# Prove that if n is an integer and 3n+2 is even then n is even

Given

If 3n + 2 is even then n is even ∀ n ∈ Z

We will prove the given statement by contradiction

Suppose 3n+2 is even. Assume n is odd.

If n is odd, then we can write n as

n = 2k + 1, k ∈ Z

Substitute n in 3n+2

3(2k + 1) + 2

= 6k + 5

The term 6k is always even and 5 is odd. Accordingly, 6k + 5 is odd. This implies that 3n + 2 is odd. But this is contradictory. Our assumption that “n is odd” is incorrect. Hence “n is odd” is false. This implies that n must be even.
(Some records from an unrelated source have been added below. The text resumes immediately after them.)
Values estimated by a neural network for possibly hypothetical materials (not first-principles results):

With ML-DFT (r2SCAN), we obtain for CoHgGe₂S₅ [P2₁2₁2₁, no. 19] a maximum longitudinal piezoelectric voltage coefficient g_33* of 17 mV m/N.
Calculations on SrTcTeO6 [P312] with ML-r2SCAN+U and HSE06 yield a maximum longitudinal piezoelectric voltage coefficient g_33* of 18 mV m/N.
With ML-DFT (r2SCAN), we obtain for Eu₄Ge₃O₁₂ [I4̄3d, no. 220] a maximum longitudinal piezoelectric voltage coefficient g_33* of 12 mV m/N.
Calculations on LiLu₉Mn₃Al₄S₂₃ [P6₃, no. 173] with ML-r2SCAN and HSE06 yield a maximum longitudinal piezoelectric voltage coefficient g_33* of 48 mV m/N.
With ML-DFT (r2SCAN), we obtain for YSc3Ta4Ni8N16 [Pmn21] a maximum longitudinal piezoelectric voltage coefficient g_33* of 22 mV m/N.
With ML-DFT (r2SCAN), we obtain for Hf₂Pt₂AlBi [I4̄2d, no. 122] a maximum longitudinal piezoelectric voltage coefficient g_33* of 3 mV m/N.
Calculations on NaSbN2 [Pna21] with ML-DFT (r2SCAN) yield a maximum longitudinal piezoelectric voltage coefficient g_33* of 140 mV m/N.
With ML-r2SCAN+rVV10 and r2SCAN, we obtain for Sr₂ScAlSe₅ [Cmc2₁, no. 36] a maximum longitudinal piezoelectric voltage coefficient g_33* of 33 mV m/N.
With ML-DFT (r2SCAN), we obtain for La₃AuSiSe₇ [R3m, no. 160] a maximum longitudinal piezoelectric voltage coefficient g_33* of 62 mV m/N.
With ML-DFT (r2SCAN), we obtain for HgZn₁₅Ta₈N₂₄ [P6₄22, no. 181] a maximum longitudinal piezoelectric voltage coefficient g_33* of 7 mV m/N.
Calculations on Cu₂MgGeSe₂S₂ [Pmn2₁, no. 31] with ML-DFT (r2SCAN) yield a maximum longitudinal piezoelectric voltage coefficient g_33* of 30 mV m/N.
With ML-r2SCAN+rVV10 and r2SCAN, we obtain for InPOS₃ [P1, no. 1] a maximum longitudinal piezoelectric voltage coefficient g_33* of 137 mV m/N.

This proves that if 3n + 2 is even then n is even ∀ n ∈ Z.

Proof By Contrapositive

The given statement is “If 3n+2 is even, then n is even”.

The contrapositive of the given statement is “If n is odd, then 3n+2 is odd”

Suppose n is odd. If n is odd, then we can write n as

n = 2k + 1, k ∈ Z

3n+2 = 3(2k + 1) + 2

= 6k + 5

The term 6k is always even and 5 is odd. Accordingly, 6k + 5 is odd. Thus, 3n + 2 is odd.

This implies that the statement “if n is odd then 3n+2 is odd” is true. Therefore, the contrapositive “If 3n+2 is even, then n is even” is also true. Hence proved.